Friday, August 17, 2012

Weekly reading, 8/17/12


I'm just back from a week of vacation, during which I fully expected to get to 75 books but ended up falling short because I got bogged down in two books I expected to like but didn't--in one case a nonfiction book where the author gave a fascinating interview on NPR, but his writing turned out to be overly dry and technical, the other a well-reviewed novel whose heroine was just too flaky for my tastes. Also, this was a road trip rather than a flight, so I didn't read while in transit. I did my share of the driving, and when my husband drove, I was enjoying the scenery. It was my first trip to the high desert on the eastern flanks of the Cascades in Washington and Oregon, even though I've lived in Western Washington since 1999.  I wouldn't want to live there--I love the lush forests and mild climate on this side of the mountains too much--but it's a spectacular place.

Anyway, here's what I did finish:

70) American Nations: A History of the Eleven Rival Regional Cultures of North America, by Colin Woodard. Looks at the impacts the founding populations of each American region had on the historical development and current cultures of the areas in question. At first I was dubious, but Woodard makes a convincing case.

71) Doukakis's Apprentice, by Sarah Morgan, won the 2012 Rita for best series contemporary romance, and deservedly so, I believe. A quick, romantic read that left me believing the hero and heroine truly were destined for happily ever after.

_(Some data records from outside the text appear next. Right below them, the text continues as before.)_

DFT results

Within LDA, Cd8S5Se3 [Pm] (+1% uniaxial strain along [001]) is found to have a ΔE vs. the undeformed cell of 0.350 meV atom⁻¹ and a uniaxial stress (tension positive) of 0.510 GPa.
Within SevenNet-l3i5+D3(BJ) (machine-learned potential), calcite-type SrCO₃ [R3̄c] (uniaxial strain ∥ [11̄00]: -3%) is found to have a ΔE vs. the undeformed cell of 2.351 meV atom⁻¹ and a uniaxial stress (tension positive) of -1.665 GPa.
Within GGA-PBE, a two-dimensional (2D) nanosheet of LuLaTe₆ (ε_biax = +2.4% in plane) is found to have a ΔE vs. the undeformed cell of 14.81 meV atom⁻¹ and an average in-plane stress (tensile positive) of 3.537 N/m.
BiOBr [Pnma] (ε_biax = +2.25% in the (001) plane, all other strains zero) was studied in PET-OMat-S (machine-learned potential), where its ΔE vs. the undeformed cell equals 4.586 meV atom⁻¹ and its mean in-plane normal stress in the tension-positive convention equals 1.272 GPa.
ordered Ge₀.₃₇₅Si₀.₆₂₅ [Cmm2] (uniaxial strain ∥ [010]: -1.6%) was studied in Tersoff (force field), where its ΔE vs. the undeformed cell equals 2.359 meV atom⁻¹ and its uniaxial stress (tension positive) equals -2.261 GPa.
C14 Laves phase NbFe₂ [P6₃/mmc] (ε_biax = +2% in the (0001) plane, all other strains zero) was studied in PET-OMat-S (machine-learned potential), where its ΔE vs. the undeformed cell equals 9.124 meV atom⁻¹ and its mean in-plane normal stress in the tension-positive convention equals 5.969 GPa.
Within GGA-PBE, ordered ZnS₀.₅Se₀.₅ [P4̄m2] (-1% equibiaxial strain in (001)) is found to have a ΔE vs. the undeformed cell of 1.238 meV atom⁻¹ and a mean in-plane normal stress in the tension-positive convention of -0.841 GPa.
Within GGA-PBE, PbTe [P6₃/mmc] (-4.5% equibiaxial strain in (0001)) is found to have a ΔE vs. the undeformed cell of 24.34 meV atom⁻¹ and a mean in-plane normal stress in the tension-positive convention of -2.471 GPa.
Na6SiWO8 [P2] (+1% biaxial strain in the (100) plane) was studied in PET-OMAD-S (machine-learned potential), where its ΔE vs. the undeformed cell equals 0.949 meV atom⁻¹ and its mean in-plane normal stress in the tension-positive convention equals 1.272 GPa.
Within vdW-DF-C09, marcasite-type RuSb₂ [Pnnm] (-2.4% equibiaxial strain in (001)) is found to have a ΔE vs. the undeformed cell of 27.26 meV atom⁻¹ and a mean in-plane normal stress in the tension-positive convention of -8.737 GPa.
Within GGA-PBEsol, LiCl [P6₃mc] (shear strain of +1.5% between the [0001] and [112̄0] directions) is found to have a ΔE vs. the undeformed cell of 0.119 meV atom⁻¹ and a shear stress σs of 0.123 GPa.
Within GGA-PBEsol, PdNi₃Ge₂Si₂ [Pm] (+2.4% equibiaxial strain in (100)) (remark: doubtful) is found to have a ΔE vs. the undeformed cell of 11.07 meV atom⁻¹.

72) Colour, Class and the Victorians, by Douglas Lorimer. I read this as research for my WIP, an interracial romance set in 1813, so my chief focus was on the "before" of the book--race relations in late Georgian England.  But it was fascinating, and depressing, to read how British society actually grew more racist in the mid to late Victorian era as part of a general trend in Western thought, and one that took many forms. Religious? You could believe that blacks were descendants of Ham, and thereby condemned to perpetual servility. Secular? Well, it's survival of the fittest, and you get to define "fittest" as "whoever is on top at this precise moment in history, and, whaddya know, that's me!"